You see, because of rice that cannot feed a chicken, we foolishly accepted another four-years of bondage. Surrendered our futures, our children’s and generation unborn and like zombies, our E-idiots invaded the social media to shout, “E go go again,” while our women trooped to the street to sing “Ochendo na idi anyi nma, ngwo ngwo” not knowing that we’d been hornswoggled. Tufiakwa! Who did this to us?
As if that was not enough foolhardiness, we also sacrificed excellent governance, infrastructural development and freedom for a derisory 33,000 litres of Kerosene in a 21st century Nigeria where cooking gas is de rigueur.
Chai! Oburu godi ogwu (Juju) we were expected to say “Oma nle” (It will not work) but we thoughtlessly nicknamed Ikpeazu “Kurutu”. Can you imagine! “Kurutu” for a man whose government squandered our N264 billion four-years FAAC Allocation without a single project to show for it.
If you were parents reading this heart-breaking narrative, pause a while and deeply think how sad you’ll be when your 28-year-old child still crawls around on diapers and suck feeding bottle while his/her contemporaries have grown to adulthood. You can imagine the heartbreak.
That was exactly, how Abia founding fathers and ancestors must have felt in their graves the day our youths sold their votes (futures) for N500 to our slave masters of 20-years. As if under an evil spell, some of us ate and drank ourselves to stupor for foolishly aiding INEC extends our slavery to 24-years.
Instead of weeping, we irrationally shot canon indiscriminately in celebration of our misery. I am sure that our Akwa-Ibom, Rivers and Imo States brothers who heard the gunshots and wild jubilation must have marvelled at our foolishness. Chai! Umunnem ndi Abia, who bewitched us?
Hoodwinked with a devilish phrase, “KOTA SIGN”, we forgot our starvation and gnashing of the teeth and in a jiffy thoughtlessly sacrificed our 18/25 months’ salary and pension arrears to vote for our oppressors for derisory N10m.

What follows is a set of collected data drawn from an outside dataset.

Relaxed crystal structures

Ag2Al2Se3S (C2), relaxed in HSE06:
{"group": "C2", "cell": {"a": 12.26, "b": 5.98, "c": 5.91, "beta": 118.09}, "sites": [["Ag", "4c", 0.1185, 0, 0.8535], ["Al", "4c", 0.1224, 0.485, 0.3778], ["Se", "2a", 0, 0.7004, 0], ["Se", "4c", 0.2515, 0.735, 0.7154], ["S", "2b", 0, 0.29, 0.5]]}

AgAl5S8 (F-43m), relaxed in HSE06:
{"group": "F-43m", "cell": {"a": 10.111}, "sites": [["Ag", "4a", 0, 0, 0], ["Al", "4c", 0.25, 0.25, 0.25], ["Al", "16e", 0.6318, 0.6318, 0.6318], ["S", "16e", 0.3835, 0.3835, 0.3835], ["S", "16e", 0.8629, 0.8629, 0.8629]]}

Se2S (C2), relaxed in HSE06:
{"group": "C2", "cell": {"a": 8.245, "b": 5.202, "c": 4.709, "beta": 90.12}, "sites": [["S", "2a", 0, 0.196, 0], ["Se", "4c", 0.1009, 0.9368, 0.3253]]}

AgAl5Se4S4 (F-43m), relaxed in HSE06:
{"group": "F-43m", "cell": {"a": 10.405}, "sites": [["Ag", "4a", 0, 0, 0], ["Al", "4c", 0.25, 0.25, 0.25], ["Al", "16e", 0.6277, 0.6277, 0.6277], ["S", "16e", 0.3836, 0.3836, 0.3836], ["Se", "16e", 0.8641, 0.8641, 0.8641]]}

AgAl5Se5S3 (P-43m), relaxed in HSE06:
{"group": "P-43m", "cell": {"a": 10.486}, "sites": [["Ag", "1a", 0, 0, 0], ["Ag", "3c", 0, 0.5, 0.5], ["Al", "4e", 0.2513, 0.2513, 0.2513], ["Al", "4e", 0.6347, 0.6347, 0.6347], ["Al", "12i", 0.1396, 0.1396, 0.6271], ["Se", "4e", 0.3845, 0.3845, 0.3845], ["Se", "12i", 0.8831, 0.8831, 0.3845], ["Se", "4e", 0.8617, 0.8617, 0.8617], ["S", "12i", 0.3645, 0.3645, 0.8595]]}

Se48S7 (C2), relaxed in HSE06:
{"group": "C2", "cell": {"a": 26.05, "b": 15.016, "c": 9.725, "beta": 90.04}, "sites": [["S", "2a", 0, 0.071, 0], ["S", "4c", 0.0353, 0.9914, 0.1436], ["S", "4c", 0.9822, 0.9513, 0.2864], ["S", "4c", 0.971, 0.0501, 0.4288], ["Se", "2a", 0, 0.4167, 0], ["Se", "2b", 0, 0.4199, 0.5], ["Se", "4c", 0.0315, 0.319, 0.1678], ["Se", "4c", 0.9671, 0.3217, 0.3349], ["Se", "2a", 0, 0.7372, 0], ["Se", "2b", 0, 0.7358, 0.5], ["Se", "4c", 0.0332, 0.6405, 0.1663], ["Se", "4c", 0.9679, 0.6393, 0.3319], ["Se", "4c", 0.1675, 0.2401, -0.0012], ["Se", "4c", 0.201, 0.1432, 0.165], ["Se", "4c", 0.1368, 0.143, 0.333], ["Se", "4c", 0.1686, 0.2402, 0.5004], ["Se", "4c", 0.2015, 0.142, 0.6656], ["Se", "4c", 0.1368, 0.1415, 0.8318], ["Se", "4c", 0.1683, 0.5725, 0.0058], ["Se", "4c", 0.1981, 0.4722, 0.1723], ["Se", "4c", 0.133, 0.4768, 0.3382], ["Se", "4c", 0.1672, 0.573, 0.5044], ["Se", "4c", 0.1982, 0.4741, 0.6712], ["Se", "4c", 0.1336, 0.4777, 0.8385], ["Se", "4c", 0.1732, 0.8993, -0.001], ["Se", "4c", 0.2047, 0.8029, 0.1682], ["Se", "4c", 0.1391, 0.8054, 0.3331], ["Se", "4c", 0.1719, 0.9008, 0.5012], ["Se", "4c", 0.2055, 0.8022, 0.6651], ["Se", "4c", 0.1412, 0.8012, 0.8328]]}

AgAl5S8 (P4332), relaxed in HSE06:
{"group": "P4_332", "cell": {"a": 10.098}, "sites": [["Ag", "4b", 0.625, 0.625, 0.625], ["Al", "12d", 0.125, 0.3711, 0.8789], ["Al", "8c", 0.9956, 0.9956, 0.9956], ["S", "8c", 0.3879, 0.3879, 0.3879], ["S", "24e", 0.113, 0.1379, 0.3856]]}

Ag5Al25Se2S38 (C2), relaxed in HSE06:
{"group": "C2", "cell": {"a": 22.65, "b": 10.14, "c": 16.018, "beta": 134.9}, "sites": [["Ag", "2a", 0, 0.004, 0], ["Ag", "4c", 0.1995, -0.0201, 0.7992], ["Ag", "4c", 0.401, -0.0201, 0.6007], ["Al", "2b", 0, 0.7284, 0.5], ["Al", "4c", 0.1004, 0.2278, 0.9002], ["Al", "4c", 0.2997, 0.2284, 0.6994], ["Al", "4c", 0.2503, 0.6118, 0.7443], ["Al", "4c", 0.4534, 0.6119, 0.5483], ["Al", "4c", 0.654, 0.6118, 0.3504], ["Al", "4c", 0.8518, 0.6114, 0.1467], ["Al", "4c", 0.0533, 0.6033, 0.9475], ["Al", "4c", 0.4948, 0.3465, 0.2451], ["Al", "4c", 0.6978, 0.3462, 0.0439], ["Al", "4c", 0.892, 0.3494, 0.8379], ["Al", "4c", 0.0947, 0.3467, 0.6409], ["Al", "4c", 0.2948, 0.3472, 0.4433], ["S", "4c", 0.1531, 0.3619, 0.846], ["S", "4c", 0.353, 0.3625, 0.6459], ["S", "4c", 0.5529, 0.3624, 0.4463], ["S", "4c", 0.7546, 0.3624, 0.2487], ["S", "4c", 0.9532, 0.3604, 0.0463], ["S", "4c", 0.6928, 0.5954, 0.5395], ["S", "4c", 0.8935, 0.5952, 0.3404], ["S", "4c", 0.0943, 0.5919, 0.1416], ["S", "4c", 0.2923, 0.5962, 0.9386], ["S", "4c", 0.4932, 0.5963, 0.7389], ["Se", "4c", 0.9466, 0.8448, 0.0525], ["S", "4c", 0.1457, 0.8416, 0.8549], ["S", "4c", 0.3444, 0.8426, 0.6526], ["S", "4c", 0.5444, 0.8422, 0.4539], ["S", "4c", 0.7472, 0.8426, 0.2578], ["S", "4c", 0.1133, 0.12, 0.17], ["S", "4c", 0.3092, 0.115, 0.9646], ["S", "4c", 0.5109, 0.1152, 0.7652], ["S", "4c", 0.7088, 0.1168, 0.5627], ["S", "4c", 0.9098, 0.1162, 0.3653]]}

Se6S (C2), relaxed in HSE06:
{"group": "C2", "cell": {"a": 26.184, "b": 15.099, "c": 4.878, "beta": 90.34}, "sites": [["S", "2a", 0, 0.078, 0], ["S", "4c", 0.0443, 0.0004, 0.2498], ["S", "2b", 0, 0.9243, 0.5], ["Se", "2a", 0, 0.4101, 0], ["Se", "4c", 0.0322, 0.3133, 0.3346], ["Se", "2a", 0, 0.7222, 0], ["Se", "4c", 0.0326, 0.6271, 0.3361], ["Se", "4c", 0.1673, 0.2379, 0.01], ["Se", "4c", 0.1976, 0.1382, 0.3417], ["Se", "4c", 0.1335, 0.1438, 0.6737], ["Se", "4c", 0.1687, 0.5651, 0.015], ["Se", "4c", 0.1978, 0.4657, 0.35], ["Se", "4c", 0.1334, 0.4711, 0.6816], ["Se", "4c", 0.1779, 0.892, -0.008], ["Se", "4c", 0.2094, 0.7943, 0.3256], ["Se", "4c", 0.1448, 0.7974, 0.6564]]}

Se9S2 (C2), relaxed in HSE06:
{"group": "C2", "cell": {"a": 61.622, "b": 5.026, "c": 4.884, "beta": 91.82}, "sites": [["S", "2a", 0, 0.1905, 0], ["S", "4c", 0.0189, -0.0395, 0.2569], ["S", "2b", 0, 0.732, 0.5], ["Se", "4c", 0.082, 0.7712, -0.0412], ["Se", "4c", 0.0951, 0.4753, 0.2963], ["Se", "4c", 0.0678, 0.4879, 0.6186], ["Se", "4c", 0.1487, 0.2674, -0.0272], ["Se", "4c", 0.1626, 0.9768, 0.3108], ["Se", "4c", 0.1353, 0.9738, 0.6349], ["Se", "4c", 0.2163, 0.769, -0.0085], ["Se", "4c", 0.2299, 0.4766, 0.3295], ["Se", "4c", 0.2026, 0.4774, 0.6535]]}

If shared among our approximately 20,000 civil servants, each did not get up to N50.00. Now look at us, we resemble Bonga fish in just two months of their four-years tenures. Odikwa Egwu ooh! Even those we deride as “Aboki” cannot display this vexed attitude of nihilism?
Our certificates can only guarantee us employment as E-idiots with N30,000 monthly stipends as salaries. In the name of media aides without portfolios, they have recruited urchins, hemp smokers and club girls to address those with different opinions pejoratively on social media.

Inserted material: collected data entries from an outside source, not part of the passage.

Relaxed surfaces of Rh3In3Sn (P21/m)

Miller indices refer to the conventional cell with roughly a = 7.8 Å, b = 4.5 Å, c = 7.7 Å, beta = 109.8°. A slab's termination, or an adsorbate's site, needn't be the most stable one. Unless it was free, the lattice is the bulk crystal's, which may come from another functional.

A (001) slab (12 In, 12 Rh and 4 Sn atoms), relaxed in r2SCAN:
28
Lattice="4.5065 0 0 0 7.8162 0 0 0 27.2206" pbc="T T F"
In 1.127 0.616 7.178
Sn 3.38 4.553 7.173
Rh 3.38 1.953 8.169
Rh 1.127 5.819 8.186
In 1.127 3.227 8.943
In 3.38 7.154 8.96
Rh 1.127 0.613 10.011
Rh 3.38 4.562 9.959
In 3.38 1.96 10.897
In 1.127 5.822 10.955
Rh 1.127 3.195 11.726
Rh 3.38 7.204 11.792
Sn 1.127 0.671 12.756
In 3.38 4.502 12.763
In 1.127 3.273 14.457
Sn 3.38 7.104 14.465
Rh 1.127 0.571 15.428
Rh 3.38 4.58 15.495
In 3.38 1.953 16.265
In 1.127 5.815 16.324
Rh 3.38 7.162 17.21
Rh 1.127 3.213 17.261
In 1.127 0.621 18.26
In 3.38 4.548 18.277
Rh 3.38 1.956 19.034
Rh 1.127 5.822 19.052
Sn 1.127 3.222 20.047
In 3.38 7.159 20.042

A (001) slab with H added as an adsorbate (1 H, 24 In, 24 Rh and 8 Sn atoms), relaxed in r2SCAN with the first 28 atoms held:
57
Lattice="-9.013 0 0 -4.5065 -7.8162 0 0 0 27.2206" pbc="T T F"
In -12.393 -7.201 5.928
In -7.886 -7.201 5.928
Sn -10.14 -3.263 5.923
Sn -5.633 -3.263 5.923
Rh -10.14 -5.864 6.919
Rh -5.633 -5.864 6.919
Rh -7.886 -1.998 6.936
Rh -3.38 -1.998 6.936
In -7.886 -4.59 7.693
In -3.38 -4.59 7.693
In -5.633 -0.662 7.71
In -1.127 -0.662 7.71
Rh -10.14 -3.255 8.709
Rh -5.633 -3.255 8.709
Rh -12.393 -7.203 8.761
Rh -7.886 -7.203 8.761
In -10.14 -5.856 9.647
In -5.633 -5.856 9.647
In -7.886 -1.994 9.705
In -3.38 -1.994 9.705
Rh -7.886 -4.621 10.476
Rh -3.38 -4.621 10.476
Rh -5.633 -0.612 10.542
Rh -1.127 -0.612 10.542
Sn -12.393 -7.145 11.506
Sn -7.886 -7.145 11.506
In -10.14 -3.315 11.513
In -5.633 -3.315 11.513
In -7.882 -4.544 13.207
In -3.375 -4.545 13.21
Sn -5.627 -0.716 13.215
Sn -1.122 -0.716 13.216
Rh -12.385 -7.244 14.175
Rh -7.882 -7.245 14.181
Rh -10.134 -3.242 14.246
Rh -5.626 -3.241 14.245
In -10.133 -5.864 15.02
In -5.627 -5.866 15.017
In -7.88 -2.007 15.082
In -3.371 -1.998 15.077
Rh -7.878 -4.609 16.013
Rh -3.376 -4.575 16.033
Rh -5.62 -0.662 15.967
Rh -1.124 -0.658 15.967
In -12.386 -7.199 16.966
In -7.88 -7.218 17.014
In -10.132 -3.276 17.028
In -5.63 -3.278 17.028
Rh -10.131 -5.877 17.813
Rh -5.631 -5.88 17.81
Rh -7.881 -2.006 17.831
Rh -3.374 -2.048 17.928
Sn -3.376 -4.663 18.803
Sn -7.882 -4.604 18.779
In -5.681 -0.649 18.787
In -1.058 -0.645 18.789
H -3.179 -1.482 19.439

A (001) slab with S added as an adsorbate (24 In, 24 Rh, 1 S and 8 Sn atoms), relaxed in r2SCAN with the first 28 atoms held:
57
Lattice="-9.013 0 0 -4.5065 -7.8162 0 0 0 27.2206" pbc="T T F"
In -12.393 -7.201 5.928
In -7.886 -7.201 5.928
Sn -10.14 -3.263 5.923
Sn -5.633 -3.263 5.923
Rh -10.14 -5.864 6.919
Rh -5.633 -5.864 6.919
Rh -7.886 -1.998 6.936
Rh -3.38 -1.998 6.936
In -7.886 -4.59 7.693
In -3.38 -4.59 7.693
In -5.633 -0.662 7.71
In -1.127 -0.662 7.71
Rh -10.14 -3.255 8.709
Rh -5.633 -3.255 8.709
Rh -12.393 -7.203 8.761
Rh -7.886 -7.203 8.761
In -10.14 -5.856 9.647
In -5.633 -5.856 9.647
In -7.886 -1.994 9.705
In -3.38 -1.994 9.705
Rh -7.886 -4.621 10.476
Rh -3.38 -4.621 10.476
Rh -5.633 -0.612 10.542
Rh -1.127 -0.612 10.542
Sn -12.393 -7.145 11.506
Sn -7.886 -7.145 11.506
In -10.14 -3.315 11.513
In -5.633 -3.315 11.513
In -7.886 -4.532 13.202
In -3.38 -4.534 13.2
Sn -5.633 -0.718 13.226
Sn -1.126 -0.718 13.226
Rh -7.886 -7.25 14.184
Rh -12.393 -7.24 14.156
Rh -10.13 -3.23 14.249
Rh -5.643 -3.23 14.249
In -10.14 -5.864 14.999
In -5.633 -5.864 14.999
In -7.886 -1.993 15.098
In -3.38 -2.003 15.09
Rh -7.886 -4.609 15.998
Rh -3.38 -4.599 15.971
Rh -5.635 -0.649 16.004
Rh -1.124 -0.649 16.004
In -12.393 -7.198 16.945
In -7.886 -7.25 17.023
In -10.099 -3.26 17.034
In -5.674 -3.26 17.034
Rh -10.127 -5.863 17.76
Rh -5.645 -5.863 17.76
Rh -3.38 -2.238 17.815
Rh -7.886 -1.948 17.871
Sn -3.38 -4.739 18.76
Sn -7.886 -4.62 18.777
In -5.674 -0.564 18.91
In -1.086 -0.564 18.91
S -3.38 -1.219 19.977

A (001) slab with S added as an adsorbate (24 In, 24 Rh, 1 S and 8 Sn atoms), relaxed in r2SCAN with the first 28 atoms held:
57
Lattice="-9.013 0 0 -4.5065 -7.8162 0 0 0 27.2206" pbc="T T F"
In -12.393 -7.201 5.928
In -7.886 -7.201 5.928
Sn -10.14 -3.263 5.923
Sn -5.633 -3.263 5.923
Rh -10.14 -5.864 6.919
Rh -5.633 -5.864 6.919
Rh -7.886 -1.998 6.936
Rh -3.38 -1.998 6.936
In -7.886 -4.59 7.693
In -3.38 -4.59 7.693
In -5.633 -0.662 7.71
In -1.127 -0.662 7.71
Rh -10.14 -3.255 8.709
Rh -5.633 -3.255 8.709
Rh -12.393 -7.203 8.761
Rh -7.886 -7.203 8.761
In -10.14 -5.856 9.647
In -5.633 -5.856 9.647
In -7.886 -1.994 9.705
In -3.38 -1.994 9.705
Rh -7.886 -4.621 10.476
Rh -3.38 -4.621 10.476
Rh -5.633 -0.612 10.542
Rh -1.127 -0.612 10.542
Sn -12.393 -7.145 11.506
Sn -7.886 -7.145 11.506
In -10.14 -3.315 11.513
In -5.633 -3.315 11.513
In -7.881 -4.552 13.203
In -3.388 -4.546 13.221
Sn -5.631 -0.719 13.207
Sn -1.135 -0.708 13.224
Rh -12.398 -7.249 14.153
Rh -7.876 -7.236 14.182
Rh -5.636 -3.255 14.251
Rh -10.141 -3.238 14.252
In -10.147 -5.864 15.003
In -5.632 -5.868 15.038
In -7.886 -2.003 15.068
In -3.385 -2.006 15.069
Rh -5.624 -0.653 15.918
Rh -7.893 -4.6 16.007
Rh -1.13 -0.653 15.996
Rh -3.389 -4.616 16.068
In -12.397 -7.22 16.93
In -7.87 -7.16 17.027
In -5.648 -3.305 17.049
In -10.202 -3.246 17.032
Rh -10.15 -5.856 17.769
Rh -7.906 -2.008 17.789
Rh -3.561 -1.866 17.779
Rh -5.601 -5.891 17.86
Sn -7.939 -4.568 18.795
In -5.749 -0.599 18.77
Sn -3.313 -4.736 18.925
In -1.063 -0.706 18.896
S -2.839 -2.433 19.972

A (001) slab with S added as an adsorbate (24 In, 24 Rh, 1 S and 8 Sn atoms), relaxed in r2SCAN with the first 28 atoms held:
57
Lattice="-9.013 0 0 -4.5065 -7.8162 0 0 0 27.2206" pbc="T T F"
In -12.393 -7.201 5.928
In -7.886 -7.201 5.928
Sn -10.14 -3.263 5.923
Sn -5.633 -3.263 5.923
Rh -10.14 -5.864 6.919
Rh -5.633 -5.864 6.919
Rh -7.886 -1.998 6.936
Rh -3.38 -1.998 6.936
In -7.886 -4.59 7.693
In -3.38 -4.59 7.693
In -5.633 -0.662 7.71
In -1.127 -0.662 7.71
Rh -10.14 -3.255 8.709
Rh -5.633 -3.255 8.709
Rh -12.393 -7.203 8.761
Rh -7.886 -7.203 8.761
In -10.14 -5.856 9.647
In -5.633 -5.856 9.647
In -7.886 -1.994 9.705
In -3.38 -1.994 9.705
Rh -7.886 -4.621 10.476
Rh -3.38 -4.621 10.476
Rh -5.633 -0.612 10.542
Rh -1.127 -0.612 10.542
Sn -12.393 -7.145 11.506
Sn -7.886 -7.145 11.506
In -10.14 -3.315 11.513
In -5.633 -3.315 11.513
In -7.886 -4.557 13.205
In -3.38 -4.55 13.223
Sn -5.626 -0.722 13.211
Sn -1.134 -0.722 13.211
Rh -12.393 -7.268 14.151
Rh -7.886 -7.244 14.175
Rh -10.144 -3.252 14.258
Rh -5.628 -3.252 14.258
In -10.144 -5.868 15.013
In -5.629 -5.868 15.013
In -7.886 -2.019 15.077
In -3.38 -2.014 15.085
Rh -5.62 -0.667 15.942
Rh -1.14 -0.667 15.942
Rh -7.886 -4.6 16.013
Rh -3.38 -4.614 16.087
In -12.393 -7.236 16.909
In -7.886 -7.151 17.001
In -10.182 -3.269 17.064
In -5.59 -3.269 17.064
Rh -10.153 -5.872 17.799
Rh -5.619 -5.872 17.799
Rh -7.886 -2.012 17.805
Rh -3.38 -1.824 17.847
Sn -7.886 -4.573 18.796
In -5.717 -0.627 18.8
In -1.043 -0.627 18.8
Sn -3.38 -4.878 18.926
S -3.38 -2.7 20.033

As if fed with goat breast milk, this same lazy E-idiots whose futures have been used to play Kalukalu (gambling) invaded the social media with the new-fangled slogan, “IKUKU IS COMING.”
Can you imagine! A de facto governor in his father’s government that mismanaged Abia’s approximately N500 billion FAAC Allocation in eight-years.
The irony of the whole “Ikuku is coming” campaign was that the so-called youth (clamouring for Ikuku) who see themselves as toddlers too small for public offices were haling the emergence of a 32-year-old man as Oyo State House of Assembly Speaker. And you want me to believe that something is not wrong with us.
Mtcheeew! I would have gone on and on but unfortunately, tears would not allow me to identify the letters on my laptop keyboard anymore. To avoid bad grammar like most of the E-idiots, permit me to stop here.
To be continued.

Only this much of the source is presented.